The first completed project at 23 Fettes Row, officially unveiled by the Queen Mother in 1975
Edinburgh World Heritage was established on 31st March 1999. It inherited the tradition of work undertaken by two bodies:
- Edinburgh New Town Conservation Committee: established in 1971 to tackle the economic and physical problems that threatened the Georgian New Town at that time; and
- Edinburgh Old Town Committee for Conservation and Renewal (which changed its name to Edinburgh Old Town Renewal Trust): established in 1985 with an emphasis on renovation and re-development of the Old Town appropriate to its then near-derelict and depopulated state.

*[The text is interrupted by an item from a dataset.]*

At the DFT-PBEsol level, GeBiTe3 in C2/m, No. 12 shows a calculated band gap of 0.00 eV.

At its inception, Edinburgh World Heritage was given the following Terms of Reference by its sponsors, Scottish Government (now via Historic Environment Scotland) and the City of Edinburgh Council:
- Historic Building Grants: To stimulate and co-ordinate action for the conservation and repair of historic buildings in the World Heritage Site.
- Conservation Area Issues: To promote the preservation and enhancement of the character of the Site; and to develop and maintain an Action Plan.

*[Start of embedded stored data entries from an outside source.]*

lithium manganese arsenide (LiMnAs) in Pnma
functional: r²SCAN+rVV10
maximum local magnetic moment: 3.89 μ_B
volume magnetization μ_0M: 0.00 T
energy of the lowest non-ferromagnetic order relative to the ferromagnetic state: -400 meV per magnetic atom
experimental value: LiMnAs (P4/nmm): ordered moment = 3.72 μB (for Mn, at 1.6 K, by neutron diffraction, on a powder)

LiNiS2 in I-42d
functional: DFT-r2SCAN
maximum local magnetic moment: 1.19 μ_B
volume magnetization μ_0M: 0.00 T

radium magnesium rhenium oxide (Ra2MgReO6) in Fm-3m
functional: DFT-r2SCAN
maximum local magnetic moment: 0.48 μ_B
volume magnetization μ_0M: 0.08 T
abs((N_↑ − N_↓)/(N_↑ + N_↓)) at E_F: 100 %
energy of the lowest non-ferromagnetic order relative to the ferromagnetic state: 15 meV per magnetic atom

cesium cadmium chromium chloride (Cs2CdCrCl6) in I4/mmm
functional: r²SCAN+rVV10
maximum local magnetic moment: 3.41 μ_B
volume magnetization μ_0M: 0.17 T
energy of the lowest non-ferromagnetic order relative to the ferromagnetic state: 11 meV per magnetic atom

Cs3CoO3(O2) in Immm
functional: r²SCAN+U
maximum local magnetic moment: 2.81 μ_B
volume magnetization μ_0M: 0.00 T
energy of the lowest non-ferromagnetic order relative to the ferromagnetic state: -18 meV per magnetic atom

MnFeCo in P4/nmm
functional: DFT-r2SCAN
remark: the magnetic order is undecided
maximum local magnetic moment: 3.47 μ_B
volume magnetization μ_0M: 0.00 T
abs((N_↑ − N_↓)/(N_↑ + N_↓)) at E_F: 0.0 %
energy of the lowest non-ferromagnetic order relative to the ferromagnetic state: -9 meV per magnetic atom

Hf5TaGa4 in P4/m
functional: DFT-r2SCAN
maximum local magnetic moment: 0.10 μ_B
volume magnetization μ_0M: 0.03 T
abs((N_↑ − N_↓)/(N_↑ + N_↓)) at E_F: 5 %
energy of the lowest non-ferromagnetic order relative to the ferromagnetic state: 1.6 meV per magnetic atom

chromium cobalt arsenide (CrCoAs) in P-62m
functional: DFT-r2SCAN
maximum local magnetic moment: 3.13 μ_B
volume magnetization μ_0M: 1.25 T
abs((N_↑ − N_↓)/(N_↑ + N_↓)) at E_F: 44 %
energy of the lowest non-ferromagnetic order relative to the ferromagnetic state: 36 meV per magnetic atom

Ti-Bi compound Ti3Bi in P4/mmm
functional: r²SCAN+rVV10
maximum local magnetic moment: 1.07 μ_B
volume magnetization μ_0M: 0.00 T
abs((N_↑ − N_↓)/(N_↑ + N_↓)) at E_F: 0.0 %
energy of the lowest non-ferromagnetic order relative to the ferromagnetic state: -61 meV per magnetic atom

thallium manganese palladium fluoride (Tl2MnPdF6) in P4/mmm
functional: r²SCAN+U
maximum local magnetic moment: 4.17 μ_B
volume magnetization μ_0M: 0.00 T
energy of the lowest non-ferromagnetic order relative to the ferromagnetic state: -206 meV per magnetic atom

U2NSe2 in Pnma
functional: r²SCAN+rVV10
maximum local magnetic moment: 2.02 μ_B
volume magnetization μ_0M: 0.51 T
abs((N_↑ − N_↓)/(N_↑ + N_↓)) at E_F: 100 %
energy of the lowest non-ferromagnetic order relative to the ferromagnetic state: 47 meV per magnetic atom

Tb2MnSbO7 in Imma
functional: r²SCAN+U+rVV10
remark: 4f moments left out
maximum local magnetic moment: 3.41 μ_B
volume magnetization μ_0M: 0.00 T
energy of the lowest non-ferromagnetic order relative to the ferromagnetic state: -1 meV per magnetic atom

Mn-Rh-Ir compound MnRhIr in P4mm
functional: DFT-r2SCAN
maximum local magnetic moment: 3.52 μ_B
volume magnetization μ_0M: 0.00 T
abs((N_↑ − N_↓)/(N_↑ + N_↓)) at E_F: 0.0 %
energy of the lowest non-ferromagnetic order relative to the ferromagnetic state: -359 meV per magnetic atom

SrCa3MnO5 in P21/m
functional: r²SCAN+U
maximum local magnetic moment: 4.29 μ_B
volume magnetization μ_0M: 0.00 T
energy of the lowest non-ferromagnetic order relative to the ferromagnetic state: -6 meV per magnetic atom

scandium manganese germanide (ScMnGe) in P-62m
functional: DFT-r2SCAN
maximum local magnetic moment: 3.55 μ_B
volume magnetization μ_0M: 0.00 T
abs((N_↑ − N_↓)/(N_↑ + N_↓)) at E_F: 0.0 %
energy of the lowest non-ferromagnetic order relative to the ferromagnetic state: -54 meV per magnetic atom

Cs2RbGdCl6 in P21/c
functional: r²SCAN+rVV10
remark: the magnetic order is undecided
maximum local magnetic moment: 6.94 μ_B
volume magnetization μ_0M: 0.23 T
energy of the lowest non-ferromagnetic order relative to the ferromagnetic state: 0.0 meV per magnetic atom

strontium rhenium oxide (Sr2ReO5) in C2/m
functional: DFT-r2SCAN
remark: the magnetic order is undecided
maximum local magnetic moment: 0.32 μ_B
volume magnetization μ_0M: 0.00 T
abs((N_↑ − N_↓)/(N_↑ + N_↓)) at E_F: 0.0 %
energy of the lowest non-ferromagnetic order relative to the ferromagnetic state: -2 meV per magnetic atom

LiNiSnO4 in Imma
functional: DFT-r2SCAN
maximum local magnetic moment: 0.86 μ_B
volume magnetization μ_0M: 0.15 T
energy of the lowest non-ferromagnetic order relative to the ferromagnetic state: 2 meV per magnetic atom

lithium manganese chloride (Li2MnCl6) in P42/mnm
functional: DFT-PBE
maximum local magnetic moment: 2.73 μ_B
volume magnetization μ_0M: 0.18 T
energy of the lowest non-ferromagnetic order relative to the ferromagnetic state: 1 meV per magnetic atom

FeOF in Pmn21
functional: DFT-PBEsol
maximum local magnetic moment: 3.20 μ_B
volume magnetization μ_0M: 0.00 T
energy of the lowest non-ferromagnetic order relative to the ferromagnetic state: -334 meV per magnetic atom
experimental value: FeOF (tetragonal, P42/mnm): ordered moment = 4.8 μB (for Fe, neutron diffraction)

galaxite (MnAl2O4)
functional: r²SCAN+U
maximum local magnetic moment: 4.01 μ_B
volume magnetization μ_0M: 0.00 T
energy of the lowest non-ferromagnetic order relative to the ferromagnetic state: -28 meV per magnetic atom
experimental value: ordered moment = 3.3 μB (spinel, for Mn, neutron diffraction)

NaPbNbTcO6 in Cm
functional: DFT-HSE06
maximum local magnetic moment: 1.66 μ_B
volume magnetization μ_0M: 0.00 T
energy of the lowest non-ferromagnetic order relative to the ferromagnetic state: -84 meV per magnetic atom

Ca3Fe2O5Cl2 in I4/mmm
functional: r²SCAN+U+rVV10
maximum local magnetic moment: 3.76 μ_B
volume magnetization μ_0M: 0.00 T
energy of the lowest non-ferromagnetic order relative to the ferromagnetic state: -328 meV per magnetic atom

ordered NbSe1.5S0.5 in P3m1
functional: r²SCAN+rVV10
remark: the magnetic order is undecided
maximum local magnetic moment: 0.53 μ_B
volume magnetization μ_0M: 0.15 T
abs((N_↑ − N_↓)/(N_↑ + N_↓)) at E_F: 62 %
energy of the lowest non-ferromagnetic order relative to the ferromagnetic state: 2 meV per magnetic atom

zinc manganese telluride (ZnMn2Te4) in Fd-3m
functional: DFT-r2SCAN
maximum local magnetic moment: 4.13 μ_B
volume magnetization μ_0M: 0.49 T
abs((N_↑ − N_↓)/(N_↑ + N_↓)) at E_F: 99 %

tantalum molybdenum chloride (TaMoCl7) in P42/mmc
functional: r²SCAN+U
maximum local magnetic moment: 2.09 μ_B
volume magnetization μ_0M: 0.00 T
energy of the lowest non-ferromagnetic order relative to the ferromagnetic state: -45 meV per magnetic atom

rubidium copper cobalt chloride (Rb2CuCoCl6) in I4/mmm
functional: r²SCAN+rVV10
maximum local magnetic moment: 2.42 μ_B
volume magnetization μ_0M: 0.00 T

CsCr3O8 in C2/m
functional: DFT-r2SCAN
maximum local magnetic moment: 2.23 μ_B
volume magnetization μ_0M: 0.00 T
energy of the lowest non-ferromagnetic order relative to the ferromagnetic state: -14 meV per magnetic atom

AlB2-type UB2
functional: DFT-r2SCAN
remark: the magnetic order is undecided
maximum local magnetic moment: 1.02 μ_B
volume magnetization μ_0M: 0.42 T
abs((N_↑ − N_↓)/(N_↑ + N_↓)) at E_F: 20 %
energy of the lowest non-ferromagnetic order relative to the ferromagnetic state: 2 meV per magnetic atom

cubic perovskite BaRuO3 in Pm-3m
functional: r²SCAN+rVV10
maximum local magnetic moment: 1.22 μ_B
volume magnetization μ_0M: 0.40 T
abs((N_↑ − N_↓)/(N_↑ + N_↓)) at E_F: 60 %
energy of the lowest non-ferromagnetic order relative to the ferromagnetic state: 23 meV per magnetic atom
experimental value: saturation moment per atom = 0.16 μB (3C cubic perovskite)

dysprosium yttrium iron oxide (DyYFe2O6) in Pmc21
functional: r²SCAN+U
remark: 4f moments left out
maximum local magnetic moment: 3.94 μ_B
volume magnetization μ_0M: 0.00 T
energy of the lowest non-ferromagnetic order relative to the ferromagnetic state: -206 meV per magnetic atom

(NH4)2NaVF6 in Fm-3m
functional: DFT-r2SCAN
remark: the magnetic order is undecided
maximum local magnetic moment: 1.53 μ_B
volume magnetization μ_0M: 0.00 T
energy of the lowest non-ferromagnetic order relative to the ferromagnetic state: 0.0 meV per magnetic atom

- Advice: To advise Scottish Ministers and the Local Authority on major policy and development issues; and to comment on other planning issues as necessary.
- Monitoring: To monitor the Site on behalf of Scottish Ministers; and to inform and advise organisations involved in the management of the City Centre.
- Projects: To initiate projects and attract funding for the preservation and enhancement of the Site.
- Promotion: To promote the World Heritage Site through education, exhibitions, conferences and examples of skill and good practice.
These have since evolved with the organisation.
Edinburgh World Heritage was originally based in 5 Charlotte Square but since 2011, the office has been in Acheson House, 5 Bakehouse Close, 146 Canongate.
The first office of Edinburgh World Heritage was in Charlotte Square, before the move to Acheson House.
Saving the New Town
We can still enjoy the New Town today because of the efforts of an army of volunteers.
Sir Robert Matthew
By the 1960s, parts of the New Town were in very bad condition and there was a clear risk that many historic buildings could be demolished. Ironically, it was the modernist architect Sir Robert Matthew who led efforts to save them, using his influence as a government adviser to raise the issue.
An army of architects, surveyors and students organised by the Edinburgh Architectural Association took to the streets to assess the scale of the repairs needed. The results of their hard work were then discussed at a major conference held at the Assembly Rooms in 1970, and the outcome was that the government and the city council decided to act. The Edinburgh New Town Conservation Committee was formed, to offer grants to help home owners with the cost of repairs.
The first completed project was at 23 Fettes Row, and was officially unveiled by the Queen Mother in 1975. Today, the brown plaques which mark the buildings repaired can still be seen throughout the New Town.
Fettes Row before
Fettes Row after
Queen Mother, 1975
Restoring the Old Town
The situation in the Old Town, in comparison to the New Town, was much more complex and required a different approach for its rehabilitation.
In 1985, the Edinburgh Old Town Committee for Conservation and Renewal, later to be called the Edinburgh Old Town Renewal Trust, was established to “promote, co-ordinate and publicise action for the conservation and economic and social revival of the Old town of Edinburgh”. There was greater emphasis on the need to stimulate social and economic regeneration.